There’s a veneer of “helping” here, and yet it’s utterly transparent that everyone’s motives are both ulterior and self-interested. They’re constantly sizing one another up: as potential allies, as potential competitors, as potential lovers; they’re constantly competing for Meredith Martin’s attention and to validate their own sense of self-worth. Blush’s staging begins in a static state, most of the women perched with varying degrees of primness on chairs, with Cheung’s Patti perfectly upright upstage at one end of the verticality spectrum and Susannah Melonzi’s Velma sprawling and lolling on a chaise longue at the other. But as the group dynamic degenerates–and as the meek Margo gradually starts to take center stage, putting on a power suit and moving to lead a session–the physical energy shifts, until the emotionally tense builds to the physically unsettled and finally to actual violence
The play begins with a monologue from Patti that at first seems like her personal origin story: a tale of betrayal by her husband through the discovery that he has a second family, a carbon copy of her own; unbeknownst to herself, she’s been living as a doppelgänger, with no idea whether she’s original or copy. But as Margo starts to act as Martin’s shadow, then mirror, then to puncture the facade of Martin’s “teachings,” it becomes ever clearer how thoroughly the piece is permeated with doubles, mirrors, perverse pairings, oxymorons, false fronts, shadow selves more or less in sync with the public personas.

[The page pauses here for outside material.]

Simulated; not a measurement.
{"what": "Exchange of hydroxide, oxide or water for HF, to give Cr(VI) with 4 × fluoride, at a net charge of 0", "ligand": {"name": "fluoride", "as_a_neutral_molecule": "HF", "SMILES_without_its_movable_protons,_and_with_its_donors_numbered": "[F-:1]"}, "about": "An equilibrium in water at 25 °C and infinite dilution, of the sort that decides what wet etches, cleans and polishes dissolve and keep in solution. A complex here has one central atom, and is given in its lowest form found, with whatever number of bound waters that has. Ions and ligands are crossed to fill series, so many of these species would really precipitate, polymerise or react further, or form too slowly to be seen, and none of that is considered.", "series": ["Exchange of hydroxide, oxide or water for HF, to give M(VI) with 4 × fluoride, at a net charge of 0", "Exchange of hydroxide, oxide or water for L, with a charge of 0, to give Cr(VI) with 4 × L, at a net charge of 0", "Exchange of hydroxide, oxide or water for HF, to give Cr(VI) with n × fluoride, at a net charge of 0", "Exchange of hydroxide, oxide or water for HF, to give Cr(VI) with 4 × fluoride, at a net charge of q"], "method": "The learned potential OrbMol-v2, with a cheap continuum and corrections from DFT, searched the number of bound waters, the donors, the protons' places, the shape and the conformation. The lowest forms were then relaxed in B3LYP-D4 by PySCF, in C-PCM water with SMD's radii, with def2-SVP on H to F, def2-TZVP on heavier atoms (less the main groups' f functions), and diffuse functions on N, chalcogens and halogens.", "no_result": "No stable form of Cr(VI) with 3 × fluoride, at a net charge of 0, was found. As DFT relaxed it: in 9 attempts, a ligand came off the centre. That doesn't show that there is none.", "run_times": ["a search by a learned potential (OrbMol-v2, with a cheap continuum), with single points and forces by B3LYP-D4 in C-PCM water in PySCF, 2 runs (9 to 10 atoms): 77 to 105 s each on 8 vCPUs (AMD EPYC).", "relaxation of the likeliest forms by B3LYP-D4 in C-PCM water, in PySCF, 4 runs (2 to 10 atoms): 16 to 349 s each on 4 vCPUs (AMD EPYC, Intel Xeon).", "a search by a learned potential (OrbMol-v2, with a cheap continuum), with single points by B3LYP-D4 in C-PCM water in PySCF, 2 runs (2 to 3 atoms): 18 to 21 s each on 8 vCPUs (AMD EPYC).", "vibrations by B3LYP-D4 in C-PCM water, in PySCF, 4 runs (2 to 9 atoms): 5 to 240 s each on 4 vCPUs (AMD EPYC, Intel Xeon).", "def2-TZVPD single points in PySCF, in four functionals in SMD water, and in ωB97M-V also in C-PCM and a vacuum, 5 runs (2 to 9 atoms): 9 to 262 s each on 4 vCPUs (AMD EPYC, Intel Xeon).", "a search of outer waters by a learned potential (OrbMol-v2, with a cheap continuum), 4 runs (38 to 45 atoms): 374 to 795 s each on 32 vCPUs (AMD EPYC, Intel Xeon).", "relaxation with outer waters by B3LYP-D4 in C-PCM water, in PySCF, 5 runs (38 to 45 atoms): 313 to 2,451 s each on 16 vCPUs (AMD EPYC, Intel Xeon).", "vibrations with outer waters by B3LYP-D4 in C-PCM water, in PySCF, 5 runs (38 to 45 atoms): 856 to 1,131 s each on 32 vCPUs (AMD EPYC).", "def2-TZVPD single points in PySCF, in three functionals in SMD water, 3 runs (38 atoms): 551 to 857 s each on 8 vCPUs (AMD EPYC, Intel Xeon).", "a search of outer waters by a learned potential (OrbMol-v2, with a cheap continuum), with a closed-shell stand-in for the centre (45 atoms): 1,239 s on 32 vCPUs (AMD EPYC).", "def2-TZVPD single points in PySCF, in three functionals in SMD water (45 atoms): 1,336 s on 16 vCPUs (AMD EPYC)."]}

Velma tells double and contradictory stories of a near-death experience, mirrored in the play’s descent into murder mystery. Margo twins herself with Martin, first by being so in sync that she can speak in synchronicity. Ann’s new marriage rests uneasily alongside her previous relationship with Velma. Meredith’s status as a successful guru twinned with an organization possibly on the rocks. “You think you know what you’re thinking but you’re not thinking that at all…you’re thinking something completely different,” says Ann. Even the title contains such a doubling. But is there any there there, or has a base reality of personality been entirely subsumed by the quest to prove one’s self-actualization?

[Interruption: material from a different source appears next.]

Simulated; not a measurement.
{"formula": "ZnCoAl4O8", "space_group": "F-43m", "property": "Bader charges", "method": {"name": "r²SCAN+U (U = 2.3 eV on Co), with Bader's analysis of the density", "program": "our DFT code", "known_error": "In our tests on over 100 crystals, our DFT code's and VASP's mean charges of an element differed by 0.01 e in the median, and by about 0.3 e at most, in perchlorates, where our DFT code's match a calculation with all the electrons."}, "notes": ["A Bader charge is not an oxidation state: in a salt it's usually smaller, and in an alloy it also counts how the atoms share the space.", "Our own script averages the atoms' charges, and gives any maximum of the density on a bond between two like atoms of a non-metal or metalloid to those atoms.", "The remaining notes are on the crystal's structure and ground state.", "In our tests on oxides, the gap in r²SCAN with a U missed measured ones by 0.5 eV on average, and was about as often too wide as too narrow.", "r²SCAN+U can choose the wrong magnetic order, or give one to a crystal that really has none."], "structure": {"cell": {"a": 8.093}, "sites": [["Zn", "4a", 0, 0, 0], ["Co", "4c", 0.25, 0.25, 0.25], ["Al", "16e", 0.6249, 0.6249, 0.6249], ["O", "16e", 0.3896, 0.3896, 0.3896], ["O", "16e", 0.8608, 0.8608, 0.8608]], "relaxed_in": "r²SCAN+U (U = 2.3 eV on Co)", "starting_structure": "a calculated one, made by putting other elements into a structure from the Materials Project or the Crystallography Open Database and relaxing it with the learned potential PET-OMat"}, "values": {"mean_charges_e": {"Zn": 1.33, "Co": 1.37, "Al": 2.58, "O": -1.63}, "mean_basin_volumes_Å3": {"Zn": 10.2, "Co": 10.6, "Al": 3.2, "O": 12.4}}, "ground_state": {"method": "r²SCAN+U", "program": "our DFT code", "energy_above_hull_meV_per_atom": 1, "magnetic_order": "antiferromagnetic"}, "run_times": {"this_property": ["Our DFT code, r²SCAN+U single point with Bader charges (28 atoms, 216 k-points, spin-polarised): 39 s on 16 vCPUs (AMD EPYC)."]}}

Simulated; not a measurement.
{"formula": "PbH2", "space_group": "P4/nmm", "property": "band gap", "method": {"name": "HSE06, without phonons or spin–orbit coupling, but for the values that name the coupling", "program": "dft", "known_error": "In our tests HSE06 closed several narrow gaps, of up to 0.3 eV, and an optical one of 0.75 eV. A zero can also be false where the real crystal has a lower symmetry."}, "structure": {"origin_choice": 2, "cell": {"a": 3.363, "c": 10.62}, "sites": [["Pb", "2c", 0.25, 0.25, 0.1117], ["H", "2c", 0.25, 0.25, 0.5571], ["H", "2c", 0.25, 0.25, 0.6273]], "relaxed_in": "r²SCAN+rVV10", "starting_structure": "a calculated one from the Alexandria database"}, "values": {"band_gap_eV": 0.0, "band_gap_with_spin_orbit_eV": 0.0}, "ground_state": {"method": "r²SCAN+rVV10", "program": "dft", "energy_above_hull_meV_per_atom": 68, "band_gap_eV": 0.0, "band_gap_with_spin_orbit_eV": 0.0, "magnetic_order": "none"}, "notes_on_the_results": {"notes": ["When HSE06 is made self-consistent with spin–orbit coupling, there is still no gap.", "The remaining notes are on the crystal's structure and ground state.", "Spin–orbit coupling takes the ground state's density of states at the Fermi level from 0.10 to 0.12 per eV per atom."]}, "run_times": {"this_property": ["HSE06 single point with band energies (6 atoms, 128 k-points, bands at 4 k-points): 11 s on 16 vCPUs (Intel Xeon).", "r²SCAN+SOC single point with band energies (6 atoms, 256 k-points, with a search for the band edges over many further k-points): 6 s on 16 vCPUs (Intel Xeon).", "HSE06+SOC single point with band energies (6 atoms, 128 k-points, bands at 2 k-points): 62 s on 16 vCPUs (Intel Xeon).", "r²SCAN single point, 2 runs (6 atoms): 5 s (100 k-points) and 10 s (726 k-points) on 4 vCPUs (Intel Xeon).", "r²SCAN single point with band energies (6 atoms, 384 k-points, bands at 196 k-points): 11 s on 4 vCPUs (Intel Xeon).", "Together these used 23 vCPU-minutes."]}}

There is an—entirely intentional—everything and the kitchen sink quality to the buildup in the latter half of the play. Once Coach Coach hits that tonal high pitch, it’s hard to ratchet it back down for the sneaky needle of the ending, as stark and plain as is Patti’s opening monologue. But in the hands of the brilliant Szadkowski—an actor who is never less than fascinating to watch but has truly never been better than she is here—that pivot works. She’s matched by—as is typical of Summerworks—a very strong ensemble, with special note Cindy Cheung and Kelly McAndrew. Patti has to lead into the same kind of abrupt tonal misdirection at the beginning that Margo carries at the end, and one of Cheung’s strengths is her ability to fill a seeming deadpan with enormous nuance; she never telegraphs an emotion but underneath what seems lightly neutral you frequently get both hilarity and heartbreak at once. And McAndrew perfectly embodies the burnished facade of the hustler tapping into women’s insecurities; the audience realizes Dr. Meredith Martin is soulless pretty quickly, but McAndrew keeps us guessing as to whether Martin herself knows it.
In the closing monologue, Margo says, “I’d know my own shadow anywhere.” Patti, at the beginning, is blindsided by her doppelgänger; Margo, at the end, recognizes hers instantly. Is that progress? Is it growth? Or is it just a greater canniness about the always compromised conditions in which we exist? As Billy McEntee writes in a Brooklyn Rail piece about the show, “Our self self is increasingly indistinguishable from our Coach Coach.” It’s self-reflexivity all the way down.